Advanced guidance laws for acceleration-constrained missile, randomly maneuvering target and noisy measurements

Abstract

Explicit, closed-form formulae of advanced guidance laws for a linear, time-invariant, acceleration-constrained arbitrary-order missile, and a linear, time-invariant, arbitrary-order, randomly maneuvering target with noisy position measurements are derived. Two approaches are presented. The first approach derives the optimal guidance law for a quadratic objective. The solution is the guidance law for deterministic system with limiting on the commanded acceleration applied on the estimated state. The limiting function in this case is the saturation function. The second approach derives a control law called the average input guidance law. This approach is based on the idea of applying the average of the input that would have been applied to the plant if the noises were known. The solution has similar structure. It is the guidance law for deterministic system with limiting on the commanded acceleration applied on the estimated state. The limiting function in this case is from the family of describing functions of the saturation function.

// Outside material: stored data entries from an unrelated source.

Relaxed surfaces of SiAl2Ni2 (P-3m1)

Miller indices refer to the conventional cell with roughly a = 4.0 Å, c = 4.8 Å. A slab's termination, or an adsorbate's site, needn't be the most stable one. Unless it was free, the lattice is the bulk crystal's, which may come from another functional.

A (01-11) slab (12 Al, 12 Ni and 6 Si atoms), relaxed in r2SCAN:
30
Lattice="3.8997 0 0 -1.9499 5.9545 0 0 0 29.6384" pbc="T T F"
Al 1.95 3.416 7.138
Ni 0 4.777 7.463
Si 0 0.011 7.848
Ni 1.95 1.221 8.37
Al 0 2.671 8.691
Al 0 5.177 9.79
Ni 0 0.704 10.151
Si 1.95 1.941 10.6
Ni 0 3.139 11.171
Al 1.95 4.615 11.524
Al 0 1.137 12.557
Ni 1.95 2.605 12.913
Si 0 3.83 13.422
Ni 1.95 5.06 13.957
Al 1.95 0.576 14.3
Al 1.95 3.047 15.338
Ni 0 4.518 15.682
Si 1.95 5.748 16.216
Ni 1.95 1.018 16.726
Al 0 2.487 17.081
Al 0 4.963 18.114
Ni 0 0.484 18.467
Si 1.95 1.682 19.038
Ni 0 2.919 19.487
Al 1.95 4.401 19.848
Al 0 0.953 20.947
Ni 1.95 2.402 21.268
Si 0 3.612 21.791
Ni 1.95 4.801 22.175
Al 1.95 0.207 22.501

A (11-20) slab (12 Al, 12 Ni and 6 Si atoms), relaxed in r2SCAN:
30
Lattice="4.904 0 0 0 6.7545 0 0 0 23.7293" pbc="T T F"
Al 1.717 2.283 6.931
Al 3.187 4.472 6.931
Si 0 0 6.992
Ni 4.214 2.213 7.055
Ni 0.69 4.541 7.055
Al 3.17 1.124 8.889
Si 0 3.377 8.907
Al 1.734 5.631 8.889
Ni 0.714 1.113 8.995
Ni 4.19 5.641 8.995
Si 0 0 10.906
Al 1.738 2.245 10.881
Ni 4.195 2.261 10.888
Ni 0.709 4.494 10.888
Al 3.166 4.51 10.881
Ni 0.709 1.117 12.841
Al 3.166 1.133 12.848
Si 0 3.377 12.824
Al 1.738 5.622 12.848
Ni 4.195 5.638 12.841
Ni 4.19 2.264 14.734
Ni 0.714 4.491 14.734
Si 0 0 14.823
Al 1.734 2.253 14.84
Al 3.17 4.501 14.84
Ni 0.69 1.164 16.674
Si 0 3.377 16.737
Ni 4.214 5.591 16.674
Al 3.187 1.095 16.799
Al 1.717 5.66 16.799

A (01-12) slab (12 Al, 12 Ni and 6 Si atoms), relaxed in r2SCAN:
30
Lattice="3.8997 0 0 0 8.347 0 0 0 24.0612" pbc="T T F"
Al 1.95 0.124 6.893
Al 1.95 2.847 7.035
Si 1.95 5.636 7.024
Ni 0 4.384 7.075
Ni 0 6.91 7.226
Si 0 0.056 8.928
Al 0 2.836 8.909
Ni 1.95 7.045 8.997
Ni 1.95 1.326 9.162
Al 0 5.543 9.155
Ni 0 1.421 10.95
Si 1.95 2.75 10.991
Al 1.95 5.583 10.971
Ni 0 4.061 11.127
Al 1.95 8.255 11.116
Ni 1.95 4.138 12.934
Al 0 8.29 12.945
Al 0 2.616 13.09
Si 0 5.449 13.07
Ni 1.95 6.777 13.112
Al 1.95 2.656 14.906
Ni 0 6.873 14.899
Ni 0 1.154 15.064
Si 1.95 8.143 15.134
Al 1.95 5.362 15.153
Ni 1.95 1.289 16.836
Si 0 2.563 17.037
Ni 1.95 3.814 16.986
Al 0 5.351 17.027
Al 0 8.075 17.169

A (10-10) slab (20 Al, 20 Ni and 10 Si atoms), relaxed in r2SCAN:
50
Lattice="4.904 0 0 0 7.7994 0 0 0 30.8663" pbc="T T F"
Si 0.338 7.796 7.072
Al 3.208 1.915 8.087
Al 3.208 5.88 8.084
Ni 0.724 1.887 8.187
Ni 0.725 5.908 8.189
Al 1.728 3.897 9.087
Ni 4.211 3.898 9.212
Al 1.755 7.797 9.282
Ni 4.192 7.797 9.322
Si 0.007 1.964 10.351
Si 0.002 5.831 10.35
Al 3.166 3.897 11.395
Ni 0.716 0 11.537
Al 3.179 0 11.512
Ni 0.708 3.897 11.504
Al 1.733 1.967 12.616
Ni 4.191 1.961 12.629
Al 1.733 5.83 12.612
Ni 4.193 5.836 12.624
Si 0.019 0 13.742
Si 4.896 3.898 13.735
Ni 0.715 1.954 14.879
Al 3.176 1.951 14.871
Ni 0.711 5.844 14.872
Al 3.175 5.849 14.869
Al 1.728 -0.001 15.995
Al 1.729 3.9 15.998
Ni 4.193 3.905 15.995
Ni 4.189 7.795 15.987
Si 4.885 1.95 17.125
Si 0.008 5.851 17.131
Ni 0.711 3.914 18.242
Ni 0.713 7.788 18.237
Al 3.171 3.919 18.254
Al 3.171 7.782 18.25
Ni 4.188 1.95 19.33
Al 1.725 1.95 19.355
Ni 4.196 5.852 19.362
Al 1.738 5.853 19.472
Si 4.902 3.918 20.516
Si 4.897 7.785 20.515
Ni 0.712 1.952 21.544
Al 3.149 1.952 21.584
Ni 0.693 5.852 21.654
Al 3.176 5.852 21.78
Ni 4.18 0.063 22.679
Ni 4.179 3.841 22.678
Al 1.696 0.035 22.78
Al 1.696 3.869 22.782
Si 4.566 1.953 23.795

A (02-21) slab (28 Al, 28 Ni and 14 Si atoms), relaxed in r2SCAN:
70
Lattice="7.7994 0 0 -1.9499 10.3733 0 0 0 25.1564" pbc="T T F"
Si 0.001 0.333 6.994
Al 1.914 3.449 7.215
Al 5.886 3.45 7.216
Ni 1.888 1.078 7.941
Ni 5.911 1.078 7.938
Ni -0.001 4.734 7.904
Ni 3.9 4.701 7.86
Al 3.9 2.303 8.454
Si 5.843 5.752 8.545
Al 0 2.385 8.621
Si 1.956 5.738 8.552
Al -0.008 9.146 8.579
Al 3.908 9.144 8.577
Ni 0.001 0.05 9.442
Ni 3.899 0.066 9.358
Ni -0.002 6.791 9.384
Ni 3.901 6.783 9.381
Al 1.953 8.108 10.056
Al 5.847 8.103 10.096
Si 1.962 1.1 10.204
Si 5.837 1.095 10.201
Al 3.899 4.452 10.2
Al 0.001 4.494 10.262
Ni 1.954 5.814 10.946
Ni 5.846 5.807 10.949
Ni 0.002 2.148 11.072
Ni 3.898 2.141 11.051
Si -0.001 6.887 11.719
Si 3.9 6.861 11.724
Al 1.959 3.467 11.758
Al 5.841 3.469 11.755
Al 1.941 10.185 11.77
Al 5.858 10.186 11.819
Ni 1.954 1.167 12.574
Ni 5.845 1.173 12.555
Ni 1.946 7.868 12.582
Ni 5.854 7.862 12.601
Al 3.891 9.223 13.338
Si 3.9 2.148 13.437
Si 0 2.174 13.433
Al 1.941 5.568 13.398
Al 5.859 5.566 13.401
Al 0.009 9.223 13.386
Ni 0.001 6.894 14.105
Ni 3.898 6.887 14.085
Ni 1.946 3.221 14.211
Ni 5.854 3.228 14.207
Al 3.898 4.541 14.894
Al 0.001 4.583 14.957
Si 1.937 7.935 14.952
Si 5.862 7.94 14.955
Al 1.947 0.927 15.1
Al 5.853 0.932 15.061
Ni 3.899 8.985 15.714
Ni 3.901 2.244 15.772
Ni -0.002 2.252 15.775
Ni 0.001 8.969 15.798
Al 3.9 6.65 16.536
Si 1.943 3.298 16.604
Si 5.856 3.283 16.612
Al 1.958 10.262 16.577
Al 5.841 10.264 16.58
Al 0 6.732 16.702
Ni 2.011 7.957 17.216
Ni 5.788 7.957 17.218
Ni -0.001 4.334 17.296
Ni 3.9 4.301 17.253
Al 1.986 5.586 17.941
Al 5.813 5.585 17.941
Si 3.899 8.702 18.163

The formulas of the different guidance laws are given in terms of the transfer function of the missile and acceleration constraint, the shaping filter of the maneuver of the target, responses to initial conditions, error variance matrix of the estimated state and weights in the criterion. It is demonstrated by simulations that although the optimal guidance law has improved performance in terms of the miss distance, the suboptimal average input guidance law consumes less energy.